What if we took a cue from copyright law? Those who believe a copyright has been infringed by a platform can lean on the Digital Millennium Copyright Act to get injunctions that force platforms to take down the copyrighted content. A similar process could enable people to trigger injunctions that would force platforms to either take down defamatory content or eventually be held liable for it. 

Beyond libel law, what if the social media companies were fined for every unverified user on their sites? We know that bots and anonymous users are the biggest purveyors of hate, death threats and false information — much of it generated by foreign adversaries who want to destabilize our democracy. Instead of tolerating atmospheres of exploitation and cyber bullying that have led to historically high rates of teen depression and suicide, what if social media companies were forced to install new safeguards and parental controls to protect our kids? And what if there was a digital regulatory agency — like the one envisioned by Sens. Elizabeth Warren (D-Mass.) and Lindsey Graham (R-S.C.) — to help enforce these new laws? 
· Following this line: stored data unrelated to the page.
DFT results

trigonal ordered MoSTe0.5Se0.5 [P3m1], +0.5% uniaxial strain along [11-20]; rev-vdW-DF2; energy relative to the unstrained cell 0.232 meV/atom; uniaxial stress, positive in tension 0.849 GPa
rhombohedral Cs2FCl [R-3m], +2.4% biaxial strain in the (0001) plane; PBE+D3; energy relative to the unstrained cell 2.568 meV/atom; mean in-plane stress, positive in tension 0.464 GPa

Simulation summary

Li3TaO4 (I4/mmm)
functional: r2SCAN+rVV10
D_calc: 6.28 g/cm3
atomization energy per atom: 5.76 eV/atom

Ra5Cl2F8 (#160)
functional: r2SCAN
D_calc: 6.54 g/cm3
ΔE vs. competing phases: 68 meV atom⁻¹
atomization energy per atom: 4.90 eV/atom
Task: estimate the r²SCAN+rVV10 with HSE06 band edges result for Cmcm ScSi(010) on P-4m2 InGaAs2(100) [zincblende (110)] (remark: this method failed a lab check: a barrier's change between two metals on one substrate).
Answer: electron barrier -0.04 eV and hole barrier 0.60 eV

Q: What does r²SCAN with HSE06 band edges give for a HfW2 contact to SiGe (110) (remark: this method failed its lab check)?
A: The electron barrier is 0.50 eV and the hole barrier is 0.53 eV.

Task: estimate the r²SCAN with HSE06 band edges result for a Mg2Au contact to Ge (111) (remark: this method failed its lab check).
Answer: electron barrier 0.64 eV and hole barrier 0.02 eV

Q: What does r²SCAN+rVV10 with HSE06 band edges give for α-Ga (100) on top of hexagonal MgTe (10-10) (remark: this method failed a lab check: a barrier's change between two metals on one substrate)?
A: The electron barrier is 1.49 eV and the hole barrier is 1.63 eV.

Q: What does r²SCAN+rVV10 with HSE06 band edges give for B2 TbMg (100) on top of orthorhombic Y3GaO6 (110) (remark: this method failed a lab check: a barrier's change between two metals on one substrate; 4f levels left out)?
A: The electron barrier is 1.21 eV and the hole barrier is 4.23 eV.

Task: estimate the r²SCAN+rVV10 with HSE06 band edges result for tetragonal NbPd3 (001) on top of rock-salt LuN (100) (remark: this method failed a lab check: a barrier's change between two metals on one substrate).
Answer: electron barrier -0.20 eV and hole barrier 1.26 eV

Task: estimate the r²SCAN+rVV10 with HSE06 band edges result for Fd-3m Bi2Ir2O7(111) on R-3m YOF(0001) (remark: this method failed a lab check: a barrier's change between two metals on one substrate).
Answer: electron barrier 3.01 eV and hole barrier 3.65 eV

Q: What does r²SCAN+rVV10 with HSE06 band edges give for La(111) on ScN(001) (rock salt structure)?
A: The electron barrier is -0.45 eV.

Task: estimate the r²SCAN+rVV10 with HSE06 band edges result for the Zn (0001)–rutile-type SiO2 (100) interface.
Answer: electron barrier 1.91 eV

Q: What does r²SCAN+rVV10 with HSE06 band edges give for marcasite-type CuSe2 (101) on top of orthorhombic RuAs2 (101) (remark: this method failed a lab check: a barrier's change between two metals on one substrate)?
A: The electron barrier is 0.58 eV and the hole barrier is 0.42 eV.

Task: estimate the r²SCAN+rVV10 with HSE06 band edges result for rhombohedral Ni3Se2 (10-11) on top of orthorhombic Zn2SnO4 (001) [spinel (100)] (remark: this method failed a lab check: a barrier's change between two metals on one substrate).
Answer: electron barrier 0.49 eV and hole barrier 2.32 eV

Q: What does r²SCAN with HSE06 band edges give for a NiP contact to GaP (110) (remark: this method failed its lab check)?
A: The electron barrier is 1.22 eV and the hole barrier is 1.01 eV.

Simulation summary

In2TlGaTe4 (indium thallium gallium telluride) (space group I222), -2.4% biaxial strain in the (100) plane / GGA-PBEsol / cell parameter a: 7.013 Å / b lattice parameter: 8.091 Å / c-axis length: 8.122 Å / density: 7.309 g/cc / avg. NN distance rNN: 2.868 Å / shortest center-to-vertex distance in the In coordination polyhedron: 2.812 Å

Computed values

hexagonal GaTe in #194, Cu_Te center, 1-in-16 replacement / r2SCAN+rVV10 / substitution energy E_sub 3.0 eV
Zr3TiRh4 in P4/mmm, Na substituting for Zr (12-fold site), 1 in 12 / HSE06 hybrid DFT / D(E) averaged from about 0.4 eV below to about 0.4 eV above EF 0.697 states/eV per atom
Al2Co2Ni2CuAg in Cmmm / optB88-vdW / total magnetic moment per atom 0.2 μB per atom
monoclinic La4B2N5 in #12, neutral V_La center (10-fold site), 33-atom supercell / GGA-PBEsol / D(E) averaged from about 0.4 eV below to about 0.4 eV above EF 0.154 states/eV per atom
LaRh2Pt3 in Cmmm / SevenNet-0 (machine-learned potential) / Hill-averaged shear modulus GH 53.46 GPa / Young's modulus E in the Hill approximation 144.7 GPa / ν_VRH 0.353 / polycrystalline longitudinal sound velocity 4.116 km s⁻¹ / vt (polycrystal) 1.962 km s⁻¹ / θD from the mean sound velocity 248.2 K
cubic Cr in #229, Sb_Cr center, 1-in-32 replacement / AM05 / D(E) averaged from about 0.4 eV below to about 0.4 eV above EF 0.756 states/eV per atom
monoclinic Tl3In2I5 (100) in #12, 14.0-Å-thick slab / MS-B86bl (remark: doubtful: the cells may differ in a second way, such as a distortion that only some of them made, so their differences needn't come from the stated change) / VBM depth below vacuum 5.3 eV
monoclinic RhAsP (001) in #14, 8.2-Å-thick slab / DFT-LDA / E_vac − EF 5.2 eV
scheelite-type CaMoO4 in #88 / PET-OMat-S (machine-learned potential) / bulk elastic modulus 73 GPa [measured: bulk modulus 81 GPa (powellite, single crystal, 298 K, adiabatic)]
orthorhombic ordered In0.8Ga0.2Te in #71 / GGA-PBEsol / bulk elastic modulus 49 GPa
TaNbMo2C2 in P3m1, Sc substituting for Ta, 1 in 4 / HSE06 hybrid DFT / D(E) averaged from about 0.4 eV below to about 0.4 eV above EF 0.285 states/eV per atom
tetragonal TiCoNi2 in #123, Zn_Ni center, 1-in-16 replacement / PET-OMat-S (machine-learned potential) / substitution energy E_sub 0.2 eV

Crystal & Symmetry & System & Theory & Volume [Å³ per atom] \\
\hline
monoclinic CoCu$_{2}$Al$_{4}$ & C2/m, #12 & under biaxial strain of +3% in the (001) plane & DFT (r2SCAN) & 13.3 \\
Pt9AuSn2 & P4/mmm & - & DFT (r2SCAN) & 16.1 \\
tetragonal tellurium(IV) bromide & I4$_{1}$/amd, #141 & - & r²SCAN+D3(BJ) & 34.3 \\
tetragonal HfPd & P4/nmm, #129 & - & SCAN & 17.7 \\
rhombohedral MoCo$_{3}$Si$_{4}$ & R3, #146 & under biaxial strain of +0.5% in the (0001) plane & DFT-PBEsol & 11.8 \\
Ba2CaO3 & P-3m1 & - & hybrid DFT (HSE06) & 18.6 \\
Ga2TeSe4 & I4/m & -1% uniaxial strain along [001] & DFT (r2SCAN) & 26.7 \\
trigonal Sr$_{3}$Ga$_{3}$Ge$_{2}$TaO$_{14}$ & P321, #150 & under biaxial strain of +2% in the (0001) plane & hybrid DFT (HSE06) & 14.0 \\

crystal & symmetry & case & method & remark & result \\
\hline
PF$_3$ adsorbed on Al/Rh-terminated RhAl(110) & - & 1.01 nm² cell & rev-vdW-DF2 & - & work function at a coverage of 1.0 per nm² 5.18 eV; average QTAIM (Bader) charge per adsorbate at 1.0 nm⁻² -0.03 e; work function at a coverage of 2.0 per nm² 5.25 eV; average QTAIM (Bader) charge per adsorbate at 2.0 nm⁻² -0.02 e; work function at a coverage of 3.0 per nm² 5.28 eV; average QTAIM (Bader) charge per adsorbate at 3.0 nm⁻² -0.01 e \\
epitaxial W strained to the in-plane lattice of Re(0001) & - & 1 monolayer & r2SCAN+rVV10 & - & Φ 5.50 eV; shortest adlayer–Re(substrate) interatomic distance, first adlayer 2.79 Å; Bader charge q per atom, first atomic layer 0.12 e; top-layer spin magnetic moment per atom (Hirshfeld, absolute value) 0.00 μ_B; d-band centre of the outermost atomic layer, referenced to the Fermi energy 0.26 eV \\
Mo(111) slab with a SiH$_3$ adsorbate layer & - & 1.2 nm² cell & rev-vdW-DF2 & a forced packing, past saturation & work function at a coverage of 6.7 per nm² 4.03 eV; average QTAIM (Bader) charge per adsorbate at 6.7 nm⁻² -0.51 e \\
NiAl & Pm-3m & free-standing 1.82 nm thick (110) film, 9 atomic layers, with 8.6 O atoms/nm² adsorbed in an ordered layer on the top face & DFT (r2SCAN) & this method missed its lab check on elements' work functions & WF (avg. of top and bottom faces) 5.26 eV \\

Computed values

- a-InGaZnO<sub>4</sub> (low density, 5.24 g/cc), O atom (of a hydroxyl; neighbours Zn at 1.95 Å (which has 4 O), Zn at 2.07 Å (4 O), In at 2.35 Å (6 O); H at 0.969 Å; 0.97 Å from the defect) at interstitial H (charge +1; as a hydroxyl; nearest metals Zn at 2.4 Å, Zn at 2.5 Å, In at 2.7 Å, Ga at 3.5 Å and In at 3.6 Å): r2SCAN with half a core hole (remark: such values missed their lab check; a learned potential made the glass) E<sub>onset</sub>(with defect) − E<sub>onset</sub>(without defect) for the same atom's O K-edge absorption 2.65 eV, O K-edge absorption centroid shift relative to the same atom without the defect 1.26 eV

Simulation summary

diiron boride (I4/mcm), v_{B}⁰ defect, 24-atom cell / PBEsol / average outward displacement of the defect's nearest neighbors: -0.015 Å / maximum displacement of a host atom from its unrelaxed position: 0.044 Å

Simulation summary

Sr2SnO4 (space group Cmce), Te substituting for Sn, 1 in 4 by r2SCAN (remark: doubtful) => substitution energy E$_{sub}$ 3.64 eV
CsCrP2S7 (space group C2), Cl substituting for S (site 1 of 4), 1 in 28 by HSE06 => substitution energy E$_{sub}$ 0.61 eV
YNbO4 (space group P2/c), (010) surface, 10.8 Å film by HSE06 => calculated direct band gap 4.882 eV; vs expt.: bulk YNbO4 (monoclinic fergusonite, C2/c): band gap = 4.56 eV (powder, 300 K, diffuse reflectance)
Ge4 S3 Sn1 Te2(11$\bar{2}$0) slab (space group R3m, no. 160), 4.0 Å thick layer by HSE06 => calculated direct band gap 1.645 eV
Co1 Ge1 Ni1 Zn1(110) slab (space group F$\bar{4}$3m, no. 216), 4.0 Å thick layer by r2SCAN => average nearest-neighbor distance 2.456 Å, film thickness measured between the outermost atomic centers 2.523 Å, min. internuclear distance 2.412 Å
Cd1 Hf1 Mg1 Zn1 (space group Pmmm, no. 47) by HSE06 => D(E) averaged from about 0.4 eV below to about 0.4 eV above E$_F$ 0.308 states/eV per atom
Al4 Fe7 Ga1(10$\bar{1}$0) slab (space group P$\bar{3}$m1, no. 164), 7.0 Å thick layer by LDA (remark: doubtful: it includes the strain energy of another functional's geometry) => E$_{surf}$ 2.57 J/m²
Pd5Au2Cu (space group Pbam), Ni substituting for Pd (site 3 of 3), 1 in 20 by PBEsol (remark: doubtful) => M$_{tot}$ per cell 0.889 Bohr magnetons
PdAl4Si (space group I41/amd), (110) surface, 10.5 Å film by LDA (remark: doubtful: it includes the strain energy of another functional's geometry) => E$_{surf}$ 1.23 J/m²
Co4 Ge6 Sr1(001) slab (space group I$\bar{4}$2m, no. 121), 4.3 Å thick layer by PBEsol => D(E) averaged from about 0.2 eV below to about 0.2 eV above E$_F$ 1.057 states/eV per atom
Nb3CrAl2C2 (space group P3m1), neutral Al vacancy (12-fold site), 32-atom cell, from the pure elements by PBEsol => E$_{form}$ 3.43 eV
B1 Cr1 Zr1(001) slab (space group P4/nmm, no. 129), 13.4 Å thick layer by rev-vdW-DF2 (remark: doubtful: it includes the strain energy of another functional's geometry) => E$_{surf}$ 2.02 J/m²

The 20th century is referred to as the “American Century” in part because it witnessed an historic expansion of democracy fueled by an information environment based on journalistic standards, the rule of law and a full embrace of the First Amendment. 

So far, the 21st century has been one of democratic retreat, largely due to the social media driven information environment. If we want to improve the mental health of our children and the social health of our democracy, we have to change that environment. There is no silver bullet. It’ll require dozens of tweaks.
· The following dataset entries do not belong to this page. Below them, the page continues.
{"compound": "triclinic Ge₂SnSiO₈", "space_group": "P1, No. 1", "system": "(001) in-plane biaxial strain of -0.75%", "method": "MACE-MPA-0 (machine-learned potential)", "strain energy per atom [meV atom⁻¹]": 0.380, "mean in-plane stress σ∥ (positive = tensile) [GPa]": -0.450}
{"compound": "hexagonal LuH₃O₃", "space_group": "P6₃, No. 173", "system": "(112̄0) in-plane biaxial strain of -3%", "method": "PET-MAD-S 1.6 (machine-learned potential)", "remark": "doubtful", "strain energy per atom [meV atom⁻¹]": 6.994, "mean in-plane stress σ∥ (positive = tensile) [GPa]": -4.231}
Computed values

compound; space group; system; method; remark; result
Mn2CrSbS6; Cm; -; r2SCAN+rVV10; the magnetic order is undecided; net spin moment 0.00 μB per atom
Ti15Mn8Co8Ga; I4mm; -; DFT-r2SCAN; the magnetic order is undecided; net spin moment 0.01 μB per atom
LaAu3C3; C2/m; -; DFT-r2SCAN; -; "mass density 10.41 g cm⁻³; energy above the convex hull of competing phases 59 meV/atom; cohesive energy 5.68 eV per atom; DOS(E_F) 0.25 per eV per atom"
Cu3Nb2N3S; P1; no spin; r2SCAN+rVV10; -; enthalpy of formation -0.61 eV per atom
Zn2GeO3; Fm-3c; -; DFT-r2SCAN; -; enthalpy of formation -1.42 eV per atom
Ni6PdPt; Fm-3m; -; DFT-r2SCAN; -; "mass density 11.47 g cm⁻³; energy above the convex hull of competing phases 16 meV/atom; cohesive energy 4.74 eV per atom; DOS(E_F) 1.17 per eV per atom"
Cs4BiB3N6; Im-3m; -; DFT-r2SCAN; -; enthalpy of formation 0.02 eV per atom
Mn2CoSi; P4/nmm; (100) surface; DFT-r2SCAN; -; electron work function 4.44 eV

Of course, the CEOs testifying this week would say treating them more like traditional publishers is impossible. After all, they have millions of users. But they also have vast resources. Meta alone profited $100 billion in its last operating year. If it spent just one-tenth of those profits on content moderation it could hire 100,000 moderators at $100,000 each per year.

Smaller platforms will claim they don’t have the resources. But in any industry, bigger and more established players have more resources to operate within the regulatory environment. America’s newspapers didn’t complain that they couldn’t grow because they’d have to hire more fact checkers and editors. They assumed that editorial integrity was one of the many things they would have to expand as they grew.

Treating social media companies more like media companies won’t rid us of polarization, disinformation and violence. And sadly, it won’t protect every child. But forcing them to put more skin in the game could quickly lead to dramatic improvements in online safety and a reduction in hateful, divisive and dubious content. So, let’s start treating the “platforms” like the grown-up media companies they’ve become, with the rights and responsibilities that entails.

Nick Penniman is CEO of Issue One, a bipartisan group that seeks to fix our political system and build an inclusive democracy.